Abstract

In H-bonded materials, the frequency of intramolecular vibrations is considered to depend only on the strength of the H-bond, or equivalently, the distance between the H-bonded molecular pairs. Therefore, in vibrational spectroscopic studies of the molecular structure of condensed phases with O–H⋯O bonds, the frequency of O–H stretching vibrations, ν, is generally taken as being directly proportional to the average distance, Ro–o, between the nearest oxygen atoms.
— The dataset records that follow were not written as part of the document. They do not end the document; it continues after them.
Relaxed structures: Ga4AsSb3

In Ga4AsSb3, a fraction x of the Ga atoms was replaced by Al. Every composition used one cell of 8 atoms with 4 of these sites, and the atoms and the lattice relaxed.

Ga4AsSb3 (Pmm2), relaxed in HSE06 (our DFT code):
{"group": "Pmm2", "cell": {"a": 4.267, "b": 8.535, "c": 6.008}, "sites": [["As", "1c", 0.5, 0, 0.2505], ["Ga", "1a", 0, 0, 0.024], ["Ga", "1b", 0, 0.5, 0.9921], ["Ga", "2h", 0.5, 0.2367, 0.4915], ["Sb", "1d", 0.5, 0.5, 0.2501], ["Sb", "2g", 0, 0.2428, 0.7502]]}

Ga4AsSb3 (Pmm2), relaxed in optB88-vdW (VASP):
{"group": "Pmm2", "cell": {"a": 4.313, "b": 8.639, "c": 6.066}, "sites": [["As", "1c", 0.5, 0, 0.2507], ["Ga", "1a", 0, 0, 0.024], ["Ga", "1b", 0, 0.5, 0.9915], ["Ga", "2h", 0.5, 0.2367, 0.4913], ["Sb", "1d", 0.5, 0.5, 0.2503], ["Sb", "2g", 0, 0.2427, 0.7504]]}

Ga4AsSb3 (Pmm2), relaxed in TPSS (VASP):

Thus (∂ν/∂Ro–o) obtained from a study of various polymorphs of ice (Ro–o range, 2.75–2.83 A) has been used as a scaling factor to suggest: (1) a continuous random network structure of amorphous solid and liquid water1,2, and (2) the possibility of transformation of ice VII to a structure with centrosymmetric hydrogen bonds3. While such scaling of Ro–o from changes in ν may seem a good approximation, studies of hexagonal ice and ice clathrate suggest that factors other than the intermolecular distances affect the frequency of O–H stretching vibrations. A study of the Raman spectrum of ice clathrate, reported here, shows that in condensed phases where the O–H⋯O bonds are nonlinear and/or the intermolecular distances are distributed over a range (as in water, various amorphous and crystalline forms of ice, ice-like structures, alcohols, carboxylic acids and aqueous solutions), a treatment based on such scaling is an oversimplification; the geometry of the H-bond affects the frequency more than the strength of the H-bond.